Converting an HTML document to PDF doesn't have to be difficult. In fact, it's pretty easy if you're building that functionality into a Python app.
Invoking Headless Chrome to Print to PDF
By far the easiest method for printing HTML to PDF programmatically is to use a headless Chrome browser.
If you haven't played with headless Chrome before, it's basically the Chrome you're used to, but launched without a GUI. Typically the browser is controlled programmatically. This is commonly done to perform automated testing, or to scrape websites. In our case, we'll instruct Chrome to print a document to PDF and then immediately exit.
There are other tools for HTML conversion, such as wkhtmltopdf, but in my experience I've found Chrome to be the easiest to work with.
Because Chrome will do the heavy lifting, we only need to worry about invoking it properly, and making sure files are where the browser expects them.
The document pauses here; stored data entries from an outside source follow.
As2P2IrS12Cl in P42/m / ML-HSE06 hybrid DFT / electronic contribution to the dielectric constant 4.8
(11-20) Ca3CoC3N3 surface in P63/m / ML-DFT (PBEsol) / E_surf 0.8 J/m2
NpPaLi2N4 in I-4m2, v_Np⁰, Np-rich limit / ML-r2SCAN meta-GGA / formation enthalpy 7.4 eV
a-Ta0.9Zr0.1O1.1 in contact with Ge / ML-r2SCAN with hybrid band edges (remark: a learned potential made the glass; this method failed a lab check) / conduction-band offset ΔE_c (insulator relative to the semiconductor) 1.6 eV
InN2 in P41212 / an ML model of a calculation of effective masses (r2SCAN on HSE06's structure, without spin-orbit coupling) / direction-averaged hole mass 2.2 m_e
junction between BaHf0.75Ti0.25O3 and KNb0.5Sb0.5O3 on a (001) La0.5Bi0.5Al0.25In0.75O3 substrate / an ML model of a dielectric-dependent hybrid with spin–orbit coupling (remark: this method failed a lab check) / valence band offset ΔE_v (positive if lower in the second layer) 0.1 eV
I41/amd Sn(110) on P21/c Ba2TiO4(001) / ML-r2SCAN+rVV10 (remark: this method failed a lab check) / interfacial work of separation 0.7 J/m2
K5Mo3O11(OH) in P-1, K on Mo's site / ML-DD-RSH-CAM (remark: further charges may be stable) / trap level E_t − E_v (+/0) 3.8 eV
AlFeCe3S7 in P63, T = 300 K / ML-r2SCAN meta-GGA / κ_L (isotopically pure) 0.9 W/m-K
LaFeO3(110) [Pnma]/MoS2(0001) [P63/mmc] / ML-r2SCAN+rVV10 with HSE06 band edges / valence band offset ΔE_v (positive if lower in the substrate) -0.5 eV
Hg3Zn2Rb10I10Br10 in P-3m1 / ML-r2SCAN+rVV10 / average electron effective mass 0.5 m_e
Sb (antimony) in R-3m, Mo in dilute solid solution / ML-r2SCAN+rVV10 / solution enthalpy referenced to the pure solute element 2.3 eV
AuNi3CsN4 in P-1 / ML-HSE06 hybrid DFT / estimated bandgap 1.0 eV
junction between Hg0.3125Cd0.6875Se and Cd0.5625Mg0.4375S0.5Se0.5 on a (001) CdTe substrate / ML-HSE06 with spin–orbit coupling (remark: this method failed a lab check) / valence band offset ΔE_v (positive if lower in the second layer) 0.5 eV
I4/mcm CoSn2(110) on Pbca ZnSb(100) / ML-r2SCAN+rVV10 with HSE06 band edges (remark: this method failed a lab check) / n-SBH 0.6 eV
monolayer α-In2Se3 (octahedral In down) on RuO2(110) / ML-r2SCAN+rVV10 / unrelaxed W_sep 0.5 J/m2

The following is a simple utility function for invoking the Chrome browser in headless mode.
import subprocess
import tempfile
def html_to_pdf(html_file_path):
pdf_file = tempfile.NamedTemporaryFile(delete=False, suffix=".pdf")
pdf_file.close()
command = [
"google-chrome-stable",
"--headless",
"--no-sandbox",
"--disable-gpu",
"--print-to-pdf=" + pdf_file.name,
html_file_path,
]
process = subprocess.Popen(command, stdout=subprocess.PIPE, stderr=subprocess.PIPE)
process.communicate()
return pdf_file_path
Dedicated CSS for the Printed Version
Making sure your content fits onto the PDF and isn't clipped off is one potential stumbling block.
We can target CSS specifically for the printed page using the @page rule. You might have to experiment here, but the size property can be adjusted to control the page width and height.
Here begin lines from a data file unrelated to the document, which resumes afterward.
Estimates, from a fitted model

Columns: ML-estimated melting temperature [K]; ML-estimated bulk modulus [GPa]; ML-estimated shear modulus [gigapascals]; ML-estimated Debye temperature [kelvin]
Pd<sub>3</sub>CoSb<sub>4</sub>, 1104 106 40 240
Ga2Co, 1082 128 70 411
CsSH, 619 14.0 7.3 150
BaF3K, 1324 40.1 19 281
Pt3Sb2S2, 1142 88 16 153
Ca(ReO4)2 (P-3m1), 941 23.5 15 225
SbSe2, 831 29.6 14 172
Mg<sub>0.93</sub>Cd<sub>0.07</sub>O, 2523 157 110 815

Here is an example of using the @page rule.
@page {
size: 13in 6.5in;
}
How content wraps from one page to the next is also an issue unique to the printed PDF version.
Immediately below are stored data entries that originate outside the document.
Q: What does ML-r²SCAN give for Zn2Sc2Y (P3)?
A: The plasma frequency ωp is 1.78 eV.

Q: What does ML-r2SCAN with HSE06 band edges give for Al at the Zr position (Al_Zr) in ZrCuNaS3 (Cmcm) (at the defect's most favorable μ limit) (remark: further charges may be stable)?
A: The formation energy for EF in the middle of the band gap is 0.87 eV.

Q: What does ML-r²SCAN give for amorphous SiO2/HfO2 with an oxide layer of 75% Ho and 25% B (remark: a learned potential made the glass; this method failed a lab check; the HfO2 is largely crystalline)?
A: The ΔVT is -0.279 V.

Task: estimate the ML-r2SCAN+rVV10 result for monolayer h-BN on MoSi2(110).
Answer: ideal work of separation (unrelaxed) 0.36 J/m^2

As an example, if you have a list of products and you'd like to make sure each page has a single product, you can use the break-before property to accomplish this.
.product {
break-before: page
}
You can also do the opposite if you want to ensure that some content is never broken across pages. You might have a block quote, for example, that should always be displayed on one page. The break-inside property controls this behavior.
.blockquote {
break-inside: avoid;
}
Bonus Points: Dockerizing the Process
What we've done so far works fine for a one-off script. But what if we want to incorporate this into a deployed application? The biggest problem is ensuring that Chrome is available in the application environment.
Assuming we're working with Docker, we can write a Dockerfile that will take care of installing Chrome and its dependencies.
FROM python:3.9
ENV DEBIAN_FRONTEND=noninteractive
# Install Chrome and its dependencies
RUN apt-get update \
&& apt-get install -y --no-install-recommends \
wget \
ca-certificates \
apt-transport-https \
gnupg \
&& wget -q -O - https://dl-ssl.google.com/linux/linux_signing_key.pub | apt-key add - \
&& echo "deb [arch=amd64] https://dl.google.com/linux/chrome/deb/ stable main" > /etc/apt/sources.list.d/google.list \
&& apt-get update \
&& apt-get install -y --no-install-recommends \
google-chrome-stable \
# Cleanup
&& apt-get purge --autoremove -y wget \
&& rm -rf /var/lib/apt/lists/* \
&& rm -rf /etc/apt/sources.list.d/google.list
You can combine this Dockerfile with whatever extra dependencies you have, such as Python packages installed through a requirements.txt file. We explicitly leave out the CMD argument so that the container can be launched with whatever command is necessary. Chrome will be available within the container, and the html_to_pdf function should work properly.
If you're incorporating this conversion into a Django app, you might want to consider doing the conversion as part of a Celery task.
One or two page documents can be converted very quickly, but long documents may cause too much burden for your web server and are better off-loaded to a Celery worker.